From the desk of Stephen White....
Germain Semer and Marie Trahan
The Semer-Trahan query seems only to ask for information about Marie Trahan, so I shall confine myself to that. At the outset I must point out that there appears to be a typo in your letter; Germain Semer and Marie Trahan were both fifty-one years of age in the 1772 (and not 1762) census. This is important because fifty-one was indeed Marie Trahan's age at that time. She had been born Aug. 17, 1721, at Rivière-aux-Canards, and was baptized Oct. 12, 1721, at Grand-Pré. Her parents were René Trahan and Isabelle ( or Élisabeth) Darois. Sometime in the early 1730's the family moved from Rivière-aux-Canards to the Petitcodiac River. It is believed that they settled near where the Champlain Mall is in Dieppe today. In fact, I think there is a plaque that mentions them somewhere at the edge of the Canadian Tire store across the street from the mall. In any event, it appears that René Trahan died around the same time, probably shortly after the move because it seems unlikely that his widow would have undertaken to go to a new area with her large number of small children without a husband. In 1734 Isabelle remarried. Her second husband was Sylvain Breau. It is under the name of this second husband that the family is listed at Petitcoudiac in the 1752 census. Immediately following Sylvain in the census are Germain "Boye" (Semer dit Boye), Paul Trahan, Jean Trahan, René Trahan, and Joseph Broussard. The three Trahans were all sons of René Trahan and Isabelle Darois, and Joseph Broussard was the husband of Ursule Trahan, the younger of René and Isabelle's two known daughters. Germain Semer was of course the husband of the elder daughter, Marie, whom he appears to have married about 1744. The listing of these families all together makes it clear that this was the case, that Germain had married the same Marie Trahan whose date of birth in 1721 corresponds to the age of fifty-one years given for his wife in 1772. Marie Trahan, wife of Germain Semer, died at the Hospice du Sanitat in Nantes on Oct. 25, 1776, aged fifty-six. She was buried there the next day, according to the hospice's register. It is this record of her death and burial that says that Marie was originally from (that is, was born at) Rivière-aux-Canards.

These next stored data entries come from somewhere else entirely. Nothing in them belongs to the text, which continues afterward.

Calculations on Co$_{2}$CaSi$_{3}$ [I4/mmm, tetragonal] with r2SCAN yield a rigidity modulus of 69 GPa and a tensile modulus of 175 GPa. Calculations on Nb$_{4}$TaC$_{4}$ [I4/m, tetragonal] with PBEsol yield a rigidity modulus of 173 GPa and a tensile modulus of 428 GPa. With r2SCAN, we obtain for Ga$_{2}$FeMn [P4/mmm, tetragonal] a rigidity modulus of 65 GPa and a tensile modulus of 165 GPa. With r²SCAN+rVV10, we obtain for caesium telluride [Fm$\bar{3}$m, cubic] a rigidity modulus of 4 GPa and a tensile modulus of 10 GPa. Calculations on CuC3N7H4 [P-1] with r²SCAN+rVV10 yield a rigidity modulus of 7 GPa and a tensile modulus of 20 GPa. Calculations on SnCu$_{3}$Pt$_{4}$ [I4/mmm, tetragonal] with r2SCAN yield a rigidity modulus of 67 GPa and a tensile modulus of 182 GPa. With r2SCAN, we obtain for IrBi15Lu16O48 [R3, rhombohedral] a rigidity modulus of 44 GPa and a tensile modulus of 114 GPa. With r2SCAN, we obtain for MoAl$_{7}$Y$_{24}$O$_{48}$ [P1, triclinic] a rigidity modulus of 69 GPa and a tensile modulus of 179 GPa.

Calculated properties

- HfVAl2 (space group P4/mmm): DFT (r2SCAN) first-neighbor distance r(Al–Al) 2.85 Å, shortest Hf–V distance 2.85 Å
- K2TlNpSe4 (space group P2/m): r2SCAN+rVV10 volume per atom 30 Å3/atom
- ordered ScTe0.5Se0.5 (space group P-6m2): DFT (r2SCAN) N(E_F) including spin-orbit coupling 0.59 per eV per atom
- beta-strontium imide: DFT (r2SCAN) m_e* 0.65 m0
- CaYO(BO3) (space group Pnma): DFT (r2SCAN) energy separation between the two highest valence bands 0.00 eV
- Nb2Ga3Ge (space group C2/m): DFT (r2SCAN) volume per atom 17 Å3/atom
- BaAu2Si (space group I-42d): DFT (r2SCAN) avg. Bader charge (Ba) 1.44 e, avg. Bader charge (Au) -0.98 e, avg. Bader charge (Si) 0.51 e
- BaCa2LaIr (space group P4/mmm): DFT (r2SCAN) unscreened Drude plasma frequency ħω_p 2.75 eV, lowest-energy plasmon 9.63 eV, solar absorptance at zero transmittance 48 %, visible light transmittance of a 10 nm film 32 %, width of the photon-energy range with hyperbolic dispersion 0.00 eV, absorptive part ε_2 of the interband dielectric function averaged from 800 to 2500 nm 23
- Rb2PtClF3 (space group Amm2): DFT (r2SCAN) electric field gradient (EFG) V_zz at rubidium nuclei 3.03 ×10²¹ V/m², asymmetry parameter η of the Rb EFG tensor 0.29, size of the Rb NMR quadrupolar coupling C_Q 9.78 MHz, highest NQR transition frequency for Rb 4.96 MHz, electric field gradient (EFG) V_zz at chlorine nuclei 21.2 ×10²¹ V/m², asymmetry parameter η of the Cl EFG tensor 0.02
- Sc3Cu2Ag (space group P4/mmm): DFT (r2SCAN) electric field gradient (EFG) V_zz at copper nuclei 0.35 ×10²¹ V/m², asymmetry parameter η of the Cu EFG tensor 0.00, size of the Cu NMR quadrupolar coupling C_Q 1.85 MHz, highest NQR transition frequency for Cu 0.923 MHz, electric field gradient (EFG) V_zz at silver nuclei -2.04 ×10²¹ V/m², asymmetry parameter η of the Ag EFG tensor 0.00
- Ti2NbAl5 (space group I4/mmm): DFT (r2SCAN) L* value 78, a* value 2, color parameter b* 3, C*_ab 4
- La2MgZn4In3 (space group P-4m2): DFT (r2SCAN) avg. Bader charge (La) 1.45 e, avg. Bader charge (Mg) 1.40 e, avg. Bader charge (Zn) -0.65 e, avg. Bader charge (In) -0.56 e
- Pt4Cu2In2B (space group I4/mmm): DFT (r2SCAN) volume per atom 15 Å3/atom
- Ir3Zn (space group I4/mmm): DFT (r2SCAN) Bader volume averaged over Ir sites 15.5 Å³, Bader volume averaged over Zn sites 9.3 Å³
- Sr6RhCu (space group P-31c): DFT (r2SCAN) Fermi-level density of states 0.70 per eV per atom
- C8H8Cl4N4Zn (space group Cmcm): r2SCAN+rVV10 shifted to the HSE06 gap n_a(589 nm) 1.92, n (E ∥ b, λ = 589 nm) 1.93, refractive index along the c axis at 589 nm 1.81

Computed values

1. SiSn (Pmma, No. 51): HSE calculated VBM–CBM gap 0.27 eV
2. Sn$_3$CGe$_2$ (I$\bar{4}$m2, No. 119): HSE12s calculated VBM–CBM gap 0.00 eV
3. Rb$_2$KInBr$_4$ (P2/m, No. 10), under uniaxial strain of -1% in the [001] direction: HSE calculated VBM–CBM gap 3.87 eV
4. MgGa2Se4 (P-42m), on the lattice of MgAl2Se4: rSCAN calculated VBM–CBM gap 1.72 eV; vs expt.: unstrained MgGa2Se4 (defect chalcopyrite-like, tetragonal, I-4): band gap 2.96 eV (powder, 300 K, UV-Vis-NIR diffuse reflectance)
5. diyttrium trisulfide (Fddd, No. 70), lattice fixed to that of Sc$_2$S$_3$: HSE calculated VBM–CBM gap 1.81 eV; vs expt.: unstrained Y2S3 (monoclinic, P21/m): band gap 2.58 eV
6. LiTlZrF$_6$ (P312, No. 149), +3% equibiaxial strain in (0001): r²SCAN calculated VBM–CBM gap 5.96 eV
7. Ti8Mo2CuNi (I4/mmm): r2SCAN+rVV10 calculated VBM–CBM gap 0.00 eV
8. BeO (F-43m), at 4 GPa: GGA-PBEsol calculated VBM–CBM gap 6.74 eV; vs expt.: BeO (wurtzite, P63mc) at ambient pressure: band gap 10.6 eV
9. Ag$_4$Cd$_2$InGa (Cmmm, No. 65): r2SCAN+SOC calculated VBM–CBM gap 0.00 eV
10. AlB2N3 (P-4m2), +1% biaxial strain in the (001) plane: OFR2 calculated VBM–CBM gap 2.50 eV
11. AuCu I: LDA+SOC calculated VBM–CBM gap 0.00 eV
12. ReIr$_5$ (Cmmm, No. 65): HSEsol calculated VBM–CBM gap 0.00 eV
13. La$_3$CuAl$_3$Si$_2$ (P$\bar{6}$2m, No. 189): HSE03 calculated VBM–CBM gap 0.00 eV
14. Ba$_2$SrAu$_3$O$_6$ (C2/m, No. 12): HSE (remark: doubtful: the run may have ended in a false, metastable or unconverged electronic or spin state) calculated VBM–CBM gap 0.00 eV
15. AuCuGaAl (Cmme): HSE12s+SOC calculated VBM–CBM gap 0.00 eV
16. silver bismuthate (C2/m, No. 12): BEEF-vdW calculated VBM–CBM gap 0.00 eV; vs expt.: AgBiO3 (R-3): optical gap 0.87 eV (diffuse reflectance)
17. RbLiZrF$_6$ (P312, No. 149), lattice fixed to that of CsLiZrF$_6$: HSE calculated VBM–CBM gap 9.18 eV
18. barium aluminum niobate (Fm$\bar{3}$m, No. 225), under uniaxial strain of +1% in the [111] direction: GGA-PBEsol calculated VBM–CBM gap 3.05 eV
19. MgZnO$_2$ (R3m, No. 160), +3.6% biaxial strain parallel to (10$\bar{1}$0), zero out-of-plane strain: HSE calculated VBM–CBM gap 2.94 eV; vs expt.: MgZnO2 (alloy, P63mc): band gap 4.5 eV (film)
20. Ti$_3$Os (Immm, No. 71): HSE calculated VBM–CBM gap 0.00 eV
21. ScPd$_2$Si$_2$ (I4/mmm, No. 139): vdW-DF-C09 calculated VBM–CBM gap 0.00 eV
22. anti-ReO3 tricopper nitride: GGA-PBEsol (remark: doubtful: the gap is so narrow that the bands may be crossed or inverted) calculated VBM–CBM gap 0.07 eV; vs expt.: band gap 1.75 eV
23. Ti$_4$Pt$_4$GeSi$_3$ (I$\bar{4}$2m, No. 121): OFR2 calculated VBM–CBM gap 1.02 eV
24. Ti$_2$Ru$_4$NiAl$_3$ (P4mm, No. 99): DFT-LDA calculated VBM–CBM gap 0.00 eV
25. ScAs$_3$Se$_6$ (R3m, No. 160), lattice fixed to that of ScSb$_3$Se$_6$: evGW0@r2SCAN calculated VBM–CBM gap 0.76 eV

Germain Semer was a son of Jean Semer and Marguerite Vincent, who were married at Grand-Pré on Nov. 22, 1717. (For further information on their forebears, see DGFA, p.1578.) The proof comes from Marie Trahan's burial record, which mentions as witnesses Joseph Semer, the deceased's brother-in-law, and Olivier Dubois, her cousin. Actually, the description of Joseph serves more to identify him than it does Germain, but the description of Olivier gives the game away. We have Olivier's baptismal record, dated May 26, 1734, in the Beaubassin register, and it of course names his parents, Jean Dubois and Anne Vincent. The Déclarations de Belle-Île-en-Mer meanwhile show that Jean Dubois's wife Anne Vincent and Jean Semer's wife Marguerite Vincent were sisters. So Olivier Dubois was actually Germain Semer's cousin, and only Marie Trahan's cousin by marriage. But the reference confirms the presumption (that we might have been entitled to adopt anyway from the simple fact that at the time Jean Semer and Marguerite Vincent were the parents of the only Semer family in Acadia) that Germain was Jean and Marguerite's son.